Sometimes, when I am out on a coupon run, I cross paths with the Walgreens Yoda. The Walgreens Yoda is a friend who eats, breaths, lives for couponing at Walgreens. He basically knows all the deals and is usually armed with hundreds (sometimes thousands) of dollars of Register Rewards stuffed in thick envelops. So do I ask him for inside tips on the latest Walgreens deals? Nope. That question is strictly for amateurs since both Yoda and myself know exactly what the good deals are thanks to the many Walgreens blogs and forums available on the Web. The question I usually ask the Walgreens Yoda is: "What are the good fillers here?"
Huh? Fillers? What are they? Well, it would be impossible to do good couponing without fillers. They are the low priced items you often need for your couponing strategy. Ideally, it would be something you need like the tangerines above currently selling in the local supermarket for a dime each which I actually do consume. However, sometimes it is stuff I don't really need personally but is necessary to work out my coupon deals.
There are two basic reasons why fillers are important to effective couponing. The first is in places like Walgreens where you have Register Rewards or something like it. Let us say you have $10 in Register Rewards and you want to buy an item selling for $9.99. If that is all you're going to buy your Register Rewards won't work. Your total purchase must equal or exceed $10. This is where fillers comes in. If you buy a pencil for say, 16 cents, that would put you over the $10 you need to use the Register Rewards.

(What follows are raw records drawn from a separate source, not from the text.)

First-principles data

We ran r2SCAN+rVV10 on regular Al-O bond near the a-Al2O3/a-InGaZn4O7 interface (0.9 Å into the amorphous Al2O3 from interface 1, total charge 0, reaction: Al-O + H2 → Al-H + H-O) (remark: one path at one site in one model; the reactants have a lower arrangement; not checked against measurements) and found that its Ea,fwd is 0.89 eV and its reaction energy ΔEr (EFS − EIS) is 0.51 eV.
We ran HSE06 ΔSCF on r2SCAN+rVV10 geometries on a C atom (bonded to 3 H and In; one of 3 alike) of intact adsorbed InMe3 on α-Al2O3 (0001) (hydroxylated, bridging OH: 15.3 nm⁻²) (surface concentration Γ = 0.73 nm⁻²) (remark: its lab check passed, but had no case like this) and found that its C 1s core-electron binding energy (CEBE) from the adsorbate-free substrate's vacuum level on a scale anchored to one measured line is 287.95 eV.
We ran r2SCAN+rVV10//rev-vdW-DF2 on MoOCl4(ads) → MoCl4(ads) + O(ads) on Mo(110) at a NH precoverage of 5.3 nm⁻² (1.12 nm² of surface per periodic cell) (remark: the same calculation in rev-vdW-DF2 missed its lab check on clean surfaces' barriers; the layer rearranges into a higher form than its reference, and a lower one may exist; a pose with a barely broken bond is lower; an adsorbed state may be short-lived; it may split as it lands) and found that its transition-state energy relative to the adsorbed reactant is 0.10 eV.
When the dissociative (e,2e) reaction of gas-phase RuO(OH)2 leading to neutral Ru(OH)2 and the O⁺ ion is calculated with B2GP-PLYP-D3(BJ)//ωB97X-D3(BJ) (remark: not checked against measurements; a ground state's spin is unsure), the thermochemical onset at 0 K is 18.56 eV.
When SiCl4(ads) on freestanding ML-WSe2 (molecular adsorption, coverage 0.66 nm⁻²) is calculated with RPA+rSE@PBEsol//r2SCAN+rVV10 (remark: not checked against measurements), the electronic adsorption energy ΔE_ads, exothermic negative is -0.37 eV.
When a free-standing rutile (P42/mnm) TiO2(100) slab with 2 cation layers (bare surfaces) is calculated with r2SCAN+rVV10 (remark: not checked against measurements; the film left that phase as it relaxed, and what it became depends on the search), the surface excess energy per unit area relative to the parent crystal, averaged over both sides is 1.024 J/m2 and the absolute electrostatic potential energy difference between the vacuum regions on either side of the slab is 0.00 eV.
When the gas-phase dissociation SiH3(NEtMe)⁺ → SiH3 + NEtMe⁺ (rearranged) is calculated with ωB97M-V//ωB97X-D3(BJ) (remark: not checked against measurements), the ΔE_diss(0 K) is 1.04 eV.
We ran r2SCAN+rVV10 on the reaction O-H* + Hf(NMe2)4 → O-Hf(NMe2)3* + HNMe2 (Hf(NMe2)4 = tetrakis(dimethylamido)hafnium) at a full inhibitor layer of butanethiol (bound by BuSH + OH* → C4H9S* + H2O; 3.3 per nm²), less one molecule per cell, on amorphous HfO2 with 6.7 OH per 100 Å² of surface (cell footprint 1.19 nm²) (remark: not checked against measurements; one patch of a glass that a learned potential made) and found that its ΔEr for forming the adsorbed products from the non-interacting reactants is -1.95 eV.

gallium nitride (GaN), Vac_N-Vac_Ga, charge +1, spin 1/2, about C1 symmetry, nucleus: Ga with 4 N at 1.93 to 1.96 Å, 1.93 Å from the atom with the most spin / DD-PBE0 on HSE06 geometries / C_Q(⁶⁹Ga) 14.2 MHz / N↑ − N↓ in the atom's Voronoi cell -0.005 electrons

Calculated properties

[BEEF-vdW] MnRhAsO (P4/nmm, No. 129), neutral Vac_Rh, 32 atoms/cell: density of states within about 0.4 eV of the Fermi level = 0.337 states/eV per atom, net spin moment of the cell = 0.001 μB, largest spin moment on one atom = 4.194 μB
[rMS-RPBEl] La₂Cu₃Ga₄Ge (P-4m2, No. 115): density of states within about 0.4 eV of the Fermi level = 0.402 states/eV per atom
[OFR2] CaMg8Rh4 (I4/mmm) (remark: doubtful: the average over energy may be far from the value at the Fermi level itself, and can even change the other way): density of states within about 0.4 eV of the Fermi level = 0.525 states/eV per atom
[PBEsol] enargite-type Cu₃SbS₄, Pb_Sb, substitution level 1/4: density of states within about 0.4 eV of the Fermi level = 0.373 states/eV per atom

Simulation summary

When ferroelectric NaNO2 (ε_biax = +0.5% in the (010) plane) is calculated with PBEsol, the calculated minimum direct energy gap is 2.580 eV. As measured, unstrained NaNO2 (Imm2) has an optical gap of 3.22 eV (77 K, optical absorption onset).
When MgHgS2 (P-4m2) is calculated with SevenNet-l3i5 (machine-learned potential), the mean atomic volume is 25.0 Å^3/atom.
When Cu2 In1 Sn1 (P-6m2, No. 187) is calculated with r2SCAN, the mean atomic volume is 18.4 Å^3/atom.
When B3 BeTe is calculated with PBEsol, the GH is 41.23 GPa, the Young's modulus (Voigt–Reuss–Hill average) is 100.9 GPa, the stiffness matrix element C11 is 101.2 GPa, the stiffness matrix element C12 is 40.55 GPa and the stiffness matrix element C44 is 50.64 GPa. As measured, BeTe (F-43m) has a C11 of 89 GPa (film, Raman frequencies of folded acoustic phonons).
When NbCo2Al (P4/mmm) is calculated with MACE-MPA-0 (machine-learned potential), the lowest zone-center optical phonon frequency (negative if imaginary) is 129.0 1/cm.
We ran r2SCAN on B19 WIr (Pmma, No. 51) and found that its mean atomic volume is 14.9 Å^3/atom. In the lab, it shows a volume of 14.78 Å³/atom (diffraction).
We ran PBEsol on Ba3SrO4 (Pm-3m) and found that its GH is 41.30 GPa, its Young's modulus (Voigt–Reuss–Hill average) is 105.9 GPa, its Γ-point frequency of the computational cell's topmost phonon branch is 218.3 1/cm, its Poisson's ratio νH in the Hill approximation is 0.282, its longitudinal wave speed cL in a polycrystal is 4.799 km/s and its polycrystalline transverse sound velocity is 2.646 km/s.
We ran PBEsol on KH (Fm-3m) and found that its GH is 11.17 GPa, its Young's modulus (Voigt–Reuss–Hill average) is 26.79 GPa, its stiffness matrix element C11 is 32.20 GPa, its stiffness matrix element C12 is 6.17 GPa and its stiffness matrix element C44 is 10.08 GPa.
When B1 In3 P4 (P-43m, No. 215) is calculated with PET-OMAD-S (machine-learned potential), the mean atomic volume is 21.2 Å^3/atom.
We ran PBEsol on B1 Ge1 Li1 S4 (I-4, No. 82) and found that its E_form is -0.64 eV atom⁻¹.
We ran PBEsol on ordered In0.25Al0.75Sb0.5As0.5 (P-4m2, No. 115) and found that its E_form is -0.19 eV atom⁻¹.
When CuAu-I Ga0.5Al0.5As is calculated with PBE+D3(BJ), the mean atomic volume is 23.0 Å^3/atom.
We ran MACE-MPA-0 (machine-learned potential) on K (Im-3m, No. 229) (ε_biax = -1.6% in the (110) plane) and found that its E_strained − E_unstrained is 0.747 meV per atom and its average in-plane stress (tensile positive) is -0.102 GPa.
We ran HSE06 on C2 Si1 Ti1 (P-4m2, No. 115) (ε_biax = -3% in the (110) plane) (remark: doubtful: the step to a band edge, which was taken from another method's bands, may not hold here) and found that its calculated minimum direct energy gap is 0.954 eV.
We ran optB88-vdW on In1 Na2 (I4/mcm, No. 140) and found that its mean atomic volume is 31.7 Å^3/atom.
When 3C-SiC (F-43m, No. 216) is calculated with PBE (remark: without LO-TO splitting), the highest-frequency Γ mode without LO–TO splitting is 798 1/cm. Measurements on it find a highest zone-centre phonon of 797.5 cm⁻¹ (3C (zinc blende), 292 K, FTIR reflectance).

When Pt_4 adsorbed on a 2D h-BN monolayer (best structure from the search, no reaction with the substrate) is calculated with HSE06+D3(BJ)//r2SCAN+rVV10 (remark: the same calculation in r2SCAN+rVV10 missed its lab check; a much lower form may have been missed), the Eb/n relative to isolated adatoms (positive = attractive) is 1.54 eV, the average binding energy per atom of the supported cluster, free-atom reference (positive = bound) is 3.03 eV and the fragmentation energy into adsorbed clusters of 2 and 2 atoms is 3.81 eV.
We ran DFT-PBEsol on Mo4/W(110) (best structure from the search, no reaction with the substrate) (remark: the same calculation in r2SCAN+rVV10 missed its lab check) and found that its Eb/n relative to isolated adatoms (positive = attractive) is 0.37 eV, its energy cost of splitting off one atom as an isolated adatom is 0.79 eV, its energy per atom relative to the bulk metal is 0.54 eV, its average binding energy per atom of the supported cluster, free-atom reference (positive = bound) is 6.58 eV and its fragmentation energy into adsorbed clusters of 2 and 2 atoms is 0.89 eV.
When a supported Ru_6 cluster on 1L HfS2 (1T polytype) (best structure from the search, no reaction with the substrate) is calculated with HSE06+D3(BJ)//r2SCAN+rVV10 (remark: the same calculation in r2SCAN+rVV10 missed its lab check; a larger cell may hold a lower, longer shape; rests on an intact structure that is metastable against reacting with the surface; the flat form isn't level), the Eb/n relative to isolated adatoms (positive = attractive) is -0.16 eV and the average binding energy per atom of the supported cluster, free-atom reference (positive = bound) is 4.09 eV.
When Rh4/Cu(100) (best structure from the search, no reaction with the substrate) is calculated with RPBE (remark: the same calculation in r2SCAN+rVV10 missed its lab check; a larger cell may hold a lower, longer shape), the Eb/n relative to isolated adatoms (positive = attractive) is 0.54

The second reason why fillers are very important is the coupon count. Most stores require that the total number of coupons you use do not exceed the number of items you buy. Therefore if you stack coupons (manufacturer's on top of store coupons) then you would need a filler for each item you need to meet the requirements of the coupon count. Yesterday, I was doing my "background buzz" couponing in which I was buying items in pairs. Each pair of items had one store coupon for a discount on both items plus I had manufacterer's coupons for each item. Therefore a total of 3 coupons for 2 items. If I bought nothing else the cash register would not have accepted it. The problem was resolved by buying one filler for every pair of items to make it 3 items to match every 3 coupons. In my case yesterday, I was using ten cent tangerines as my fillers.
And now you know why fillers are important. And now I'm off to munch on yet another of my tangerines.